### What to work on:
According to the email thread below, what did Rodolfo Medina switch to after choosing Gnome when installing Debian?

On Tue, 29 Nov 2016 16:12:52 +0000
Rodolfo Medina <rodolfo.medina@gmail.com> wrote:

> Patrick Bartek <nemommxiv@gmail.com> writes:
> 
> > On Tue, 29 Nov 2016 09:11:37 +0000 Rodolfo Medina
> > <rodolfo.medina@gmail.com> wrote:
> >  
> >> Brian <ad44@cityscape.co.uk> writes:
> >>   
> >> > On Mon 28 Nov 2016 at 21:44:00 +0000, Rodolfo Medina wrote:
> >> >  
> >> >> When I freshly installed Debian on my present system, I chose
> >> >> Gnome as my Desktop manager, then I switched to Openbox.  To
> >> >> free space, now I want to remove all those Gnome packages that I
> >> >> haven't used any more but am not sure what of them I may delete
> >> >> without perturbing the system.  How can I know? More
> >> >> in general, is there a way to know what packages one is not
> >> >> using and so can be
> >> >> removed?  
> >> >
> >> > apt-get purge gnome gnome-shell
> >> > apt-get autoremove
> >> >
> >> > And go from there with 'dpkg -l'.  
> >> 
> >> 
> >> Thanks.  But, my question is: how can I be sure and safe that doing
> >> so will not perturbing my system?

### Provided data:
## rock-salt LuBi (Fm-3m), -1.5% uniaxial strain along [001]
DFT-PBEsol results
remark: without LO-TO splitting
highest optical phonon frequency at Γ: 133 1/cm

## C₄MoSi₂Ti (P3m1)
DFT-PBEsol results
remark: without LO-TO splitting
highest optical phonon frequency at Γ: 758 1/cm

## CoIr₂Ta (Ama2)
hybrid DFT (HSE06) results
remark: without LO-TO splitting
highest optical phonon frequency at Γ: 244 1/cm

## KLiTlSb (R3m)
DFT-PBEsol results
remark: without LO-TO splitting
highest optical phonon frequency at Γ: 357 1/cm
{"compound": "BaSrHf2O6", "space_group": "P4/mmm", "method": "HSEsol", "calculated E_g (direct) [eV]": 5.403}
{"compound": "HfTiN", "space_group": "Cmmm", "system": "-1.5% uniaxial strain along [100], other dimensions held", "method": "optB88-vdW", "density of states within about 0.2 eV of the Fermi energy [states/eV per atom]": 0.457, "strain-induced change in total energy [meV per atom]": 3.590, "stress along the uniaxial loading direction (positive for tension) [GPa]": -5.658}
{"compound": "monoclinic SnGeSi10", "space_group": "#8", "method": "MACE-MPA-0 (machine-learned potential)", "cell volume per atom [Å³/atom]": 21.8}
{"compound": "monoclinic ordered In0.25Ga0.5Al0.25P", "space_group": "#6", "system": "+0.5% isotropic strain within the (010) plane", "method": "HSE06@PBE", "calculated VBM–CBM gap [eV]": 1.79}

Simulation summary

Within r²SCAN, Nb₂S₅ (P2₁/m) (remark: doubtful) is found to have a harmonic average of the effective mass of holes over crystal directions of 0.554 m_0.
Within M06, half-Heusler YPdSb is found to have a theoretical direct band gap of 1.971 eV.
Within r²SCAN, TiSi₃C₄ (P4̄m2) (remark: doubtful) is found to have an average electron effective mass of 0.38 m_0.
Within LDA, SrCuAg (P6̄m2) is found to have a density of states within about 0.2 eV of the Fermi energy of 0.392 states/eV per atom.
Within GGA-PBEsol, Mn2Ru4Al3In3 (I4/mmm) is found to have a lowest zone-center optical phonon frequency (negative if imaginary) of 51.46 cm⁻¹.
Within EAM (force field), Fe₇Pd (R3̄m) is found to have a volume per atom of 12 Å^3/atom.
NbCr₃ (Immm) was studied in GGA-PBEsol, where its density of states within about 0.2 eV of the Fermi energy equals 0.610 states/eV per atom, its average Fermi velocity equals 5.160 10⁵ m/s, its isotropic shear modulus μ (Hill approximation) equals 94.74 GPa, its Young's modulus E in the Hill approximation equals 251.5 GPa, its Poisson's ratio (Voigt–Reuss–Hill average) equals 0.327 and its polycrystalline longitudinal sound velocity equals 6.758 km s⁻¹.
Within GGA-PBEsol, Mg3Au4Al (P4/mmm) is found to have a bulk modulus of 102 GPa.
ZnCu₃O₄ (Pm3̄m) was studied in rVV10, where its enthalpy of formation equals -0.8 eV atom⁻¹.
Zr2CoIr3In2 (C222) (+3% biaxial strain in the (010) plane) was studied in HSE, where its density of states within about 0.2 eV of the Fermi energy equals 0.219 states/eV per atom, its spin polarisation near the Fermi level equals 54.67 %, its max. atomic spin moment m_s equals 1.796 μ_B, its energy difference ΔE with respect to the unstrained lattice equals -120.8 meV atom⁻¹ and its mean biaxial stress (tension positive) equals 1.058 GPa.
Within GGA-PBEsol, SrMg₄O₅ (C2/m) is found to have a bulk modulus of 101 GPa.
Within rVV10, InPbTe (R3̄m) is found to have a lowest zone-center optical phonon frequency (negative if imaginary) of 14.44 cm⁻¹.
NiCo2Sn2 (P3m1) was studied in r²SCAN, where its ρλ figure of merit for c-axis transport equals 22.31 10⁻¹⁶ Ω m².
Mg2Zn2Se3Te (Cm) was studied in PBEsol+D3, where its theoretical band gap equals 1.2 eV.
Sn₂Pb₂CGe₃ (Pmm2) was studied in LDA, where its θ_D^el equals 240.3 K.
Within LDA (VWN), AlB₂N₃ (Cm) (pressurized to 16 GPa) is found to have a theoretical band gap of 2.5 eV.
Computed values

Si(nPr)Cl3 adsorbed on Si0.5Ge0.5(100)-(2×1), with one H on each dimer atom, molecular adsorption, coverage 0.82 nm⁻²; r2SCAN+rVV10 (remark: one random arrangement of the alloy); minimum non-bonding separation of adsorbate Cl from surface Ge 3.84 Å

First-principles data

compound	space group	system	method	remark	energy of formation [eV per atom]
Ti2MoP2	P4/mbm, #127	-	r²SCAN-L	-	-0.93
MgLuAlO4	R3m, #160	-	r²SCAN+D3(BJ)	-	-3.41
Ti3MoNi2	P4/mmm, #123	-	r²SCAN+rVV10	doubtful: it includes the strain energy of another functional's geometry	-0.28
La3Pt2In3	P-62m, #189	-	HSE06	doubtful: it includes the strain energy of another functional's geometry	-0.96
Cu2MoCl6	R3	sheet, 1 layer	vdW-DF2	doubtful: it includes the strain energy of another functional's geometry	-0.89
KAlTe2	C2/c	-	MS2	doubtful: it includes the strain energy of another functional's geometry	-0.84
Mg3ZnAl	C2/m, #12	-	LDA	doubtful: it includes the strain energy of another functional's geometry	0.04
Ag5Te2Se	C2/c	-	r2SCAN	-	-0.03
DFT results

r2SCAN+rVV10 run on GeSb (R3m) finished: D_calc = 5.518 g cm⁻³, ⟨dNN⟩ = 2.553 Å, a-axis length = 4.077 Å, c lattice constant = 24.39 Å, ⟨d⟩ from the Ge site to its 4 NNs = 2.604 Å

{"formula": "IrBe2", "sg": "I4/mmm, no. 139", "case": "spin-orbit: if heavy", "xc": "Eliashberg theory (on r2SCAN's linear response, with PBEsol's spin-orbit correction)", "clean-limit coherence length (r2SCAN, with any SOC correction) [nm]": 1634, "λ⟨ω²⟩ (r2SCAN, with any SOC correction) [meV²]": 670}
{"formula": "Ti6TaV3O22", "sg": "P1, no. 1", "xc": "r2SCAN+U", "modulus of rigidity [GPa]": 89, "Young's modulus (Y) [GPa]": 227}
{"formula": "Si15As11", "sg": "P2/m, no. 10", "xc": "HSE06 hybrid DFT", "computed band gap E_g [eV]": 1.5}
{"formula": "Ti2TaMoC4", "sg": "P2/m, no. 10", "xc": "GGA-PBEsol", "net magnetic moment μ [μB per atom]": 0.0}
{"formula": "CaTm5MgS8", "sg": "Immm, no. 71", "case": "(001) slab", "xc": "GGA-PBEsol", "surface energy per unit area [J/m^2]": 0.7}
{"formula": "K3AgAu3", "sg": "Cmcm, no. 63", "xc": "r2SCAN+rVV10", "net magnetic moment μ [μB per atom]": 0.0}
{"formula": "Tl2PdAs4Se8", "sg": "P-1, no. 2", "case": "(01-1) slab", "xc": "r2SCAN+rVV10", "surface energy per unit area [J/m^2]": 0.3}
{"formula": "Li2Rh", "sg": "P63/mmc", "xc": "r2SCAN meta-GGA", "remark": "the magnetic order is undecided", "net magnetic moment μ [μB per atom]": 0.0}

### Response below:
Openbox.